News Corp moves closer to a takeover of BSkyB
The government has said it is "minded to accept" News Corp's assurances about the spin-off of Sky News, but is to consult on some fresh conditions.
The spin-off of Sky News is the key condition if News Corp is to be allowed to take full ownership of BSkyB.
The conditions include having an independent editorial director at Sky News board meetings and for Sky News to continue to be promoted on other Sky channels.
The consultation will run until 8 July.
After that date, the Secretary of State for Culture, Olympics, Media and Sport, Jeremy Hunt, will take a final decision on whether to allow the takeover or refer it to the Competition Commission.
Earlier advice from the Office of Fair Trading and media regulator Ofcom expressed concern about News Corp owning too much of the British media.
No-one can accuse the Culture Secretary of rushing into this.
It's over a year since News Corp announced it wanted to buy the 61% of shares in BSkyB it didn't already own.
It's three months since Jeremy Hunt - advised by regulators - indicated that News Corp could avoid a Competition Commission inquiry if it hived off Sky News into a separate company.
Now he's consulting for a further seven days on some slightly tougher conditions, including a requirement for Sky to continue to "cross-promote" Sky News on its channels.
Some time after 8 July, News Corp will be given clearance to proceed with its bid.

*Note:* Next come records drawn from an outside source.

DFT results

PbSnCs2Sb2 (space group #6) / r²SCAN+rVV10 / V/N 41.6 Å^3/atom
spinel zinc gallium oxide (space group #227), -1.5% uniaxial strain along [110] / HSE / V/N 10.3 Å^3/atom
SnIn2MgAs4 (space group #121) / CHGNet 0.3.0 (machine-learned potential) / lowest optical phonon frequency at Γ (imaginary shown as negative) 26.07 cm⁻¹
SnZrO4 (space group #119) / GGA-PBEsol (remark: doubtful) / c-axis lattice thermal conductivity at 300 K 9.984 W/mK
NbPtSe4 (space group #10) / GFN1-xTB (tight binding) / bulk modulus K 67 GPa
Ca5B3O9F (space group #8), -1.5% uniaxial strain along [010] / r²SCAN / V/N 12.5 Å^3/atom [lab value: unstrained Ca5B3O9F (Cm): volume 12.59 Å³/atom (diffraction)]
CoPdAgIn (space group Pmmm) / optB88-vdW (remark: doubtful: it relaxed to a cell whose proportions differ from the given one's by over 8%) / calculated energy band gap 0.00 eV
TlMn2AgTe4 (space group #121) / PBEsol+DMFT / maximum PM-phase persistent d-shell moment 4.805 μ_B / maximum equal-time d-shell moment 4.826 μ_B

At that stage, it becomes a battle over price.
A year ago, it bid 700 pence a share but BSkyB's share price has risen to around 850 pence.

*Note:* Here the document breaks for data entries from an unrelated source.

Calculated properties

Nb2Mn4Ga3C3 (space group Cmcm) / r²SCAN / total magnetic moment per atom 0.92 Bohr magnetons per atom
KNiMoO₄F (space group C2/c) / r²SCAN / total magnetic moment per atom 0.00 Bohr magnetons per atom
Ag₂CuPS₄ (space group I4̄) / r²SCAN / total magnetic moment per atom 0.00 Bohr magnetons per atom
Cu₆In (space group Fm3̄m) / r²SCAN / total magnetic moment per atom 0.00 Bohr magnetons per atom
Ta₂TcO₇ (space group I4̄m2) / r²SCAN / total magnetic moment per atom 0.00 Bohr magnetons per atom
SrRu2Te5 (space group Pca21) / r²SCAN / total magnetic moment per atom 0.00 Bohr magnetons per atom
Sr₃AsN (space group Pnma) / r²SCAN / total magnetic moment per atom 0.00 Bohr magnetons per atom
Li₈AsCl₅ (space group C2/m) / r2SCAN+rVV10 / total magnetic moment per atom 0.00 Bohr magnetons per atom
beta-brass (CuZn) (space group Pm3̄m) / r²SCAN / total magnetic moment per atom 0.00 Bohr magnetons per atom
CsGaTe₂ (space group C2/c) / r²SCAN / total magnetic moment per atom 0.00 Bohr magnetons per atom
RuO₃ (space group Immm) / r2SCAN+rVV10 / total magnetic moment per atom 0.09 Bohr magnetons per atom
AlSnTaO₆ (space group Pnc2) / r2SCAN+rVV10 / total magnetic moment per atom 0.00 Bohr magnetons per atom
As7TeO20 (space group C2) / r²SCAN / total magnetic moment per atom 0.00 Bohr magnetons per atom
HfNbNi₂ (space group Pm) / r²SCAN / total magnetic moment per atom 0.00 Bohr magnetons per atom
Fe2AsP (space group P21/m) / GGA-PBEsol / total magnetic moment per atom 0.00 Bohr magnetons per atom
Mg₂B₅ (space group C2/m) / r²SCAN / total magnetic moment per atom 0.00 Bohr magnetons per atom
FeCuSb (space group R3m) / r²SCAN / total magnetic moment per atom 0.00 Bohr magnetons per atom; vs expt.: FeCuSb (P4/nmm): saturation moment per atom 0.5667 μB (polycrystal, 2 K, SQUID magnetometry)
AgGa₄P₃Se₂ (space group C2/c) / r2SCAN+rVV10 / total magnetic moment per atom 0.00 Bohr magnetons per atom
Y₂NiSnSe₆ (space group Pnma) / r²SCAN / total magnetic moment per atom 0.00 Bohr magnetons per atom
Mn₃SiO₈ (space group Pmc2₁) / r2SCAN+U / total magnetic moment per atom 0.00 Bohr magnetons per atom
BaAgZnO3 (space group Cmc21) / r²SCAN / total magnetic moment per atom 0.00 Bohr magnetons per atom
LiCd₂GaTe₄ (space group I4̄2m) / r2SCAN+rVV10 / total magnetic moment per atom 0.00 Bohr magnetons per atom
Li₃PO₄ (space group P4̄3n) / r²SCAN / total magnetic moment per atom 0.00 Bohr magnetons per atom
VCrMn₄Co₆B₆ (space group Pm) / r²SCAN / total magnetic moment per atom 1.10 Bohr magnetons per atom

Some of its shareholders want News Corp to pay much more.
Last June, News Corp offered 700 pence a share for BSkyB, but the board of BSkyB told it to come back with a higher offer.
Since then, BSkyB shares have risen significantly, and closed at 846.5p on Thursday.
Even if the takeover is cleared by the culture secretary next week, the deal could still stumble if a price cannot be agreed.
The company currently holds a 39% stake in BSkyB and owns the Sun and Times newspapers.
News Corp offered to spin off Sky News as an independent company, but continue to fund it, in order to prevent the takeover deal being referred to the Competition Commission.
Mr Hunt launched a consultation on the plans on 3 March, as a result of which he has added four extra conditions to the deal:
- Sky News board meetings will be attended by an independent director with editorial experience when editorial decisions are to be made
- A monitoring trustee will be appointed to make sure News Corp applies with its undertakings on Sky News
- Other Sky channels will continue to promote Sky News
- Sky News' Articles of Association have to be approved by the secretary of state
The government received more than 40,000 representations in its consultation, but said there was nothing to change its earlier view that the spin-off of Sky News would make the BSkyB takeover acceptable.
The deal has been vigorously opposed by an alliance of other newspapers, including the publishers of the Guardian, the Daily Mail and the Daily Telegraph.'Banana republic'
Mr Hunt was called to the House of Commons to answer an emergency question about BSkyB from Labour MP Tom Watson.
"I'm sure the secretary of state will get his reward for this decision but he will pay a very high political price," Mr Watson said.
"This shady deal would shame a banana republic."
Mr Hunt responded by stressing that he had taken independent advice on the issue.
"I am perfectly well aware that on an issue like this, no-one is going to trust the motives of politicians," he said.
"That is why, at every stage, I have sought independent advice from Ofcom, the independent regulator, and from the Office of Fair Trading."
BBC business editor Robert Peston said the ruling meant that the culture secretary accepted that some of the critics of the deal were right, but that the criticisms were not enough for him to feel that he wants to block the takeover.
"He is, he thinks, taking steps to allay the concerns that Sky News will simply become another identikit voice within the News Corp stable rather than maintaining the kind of independence that it's had over many years," he said.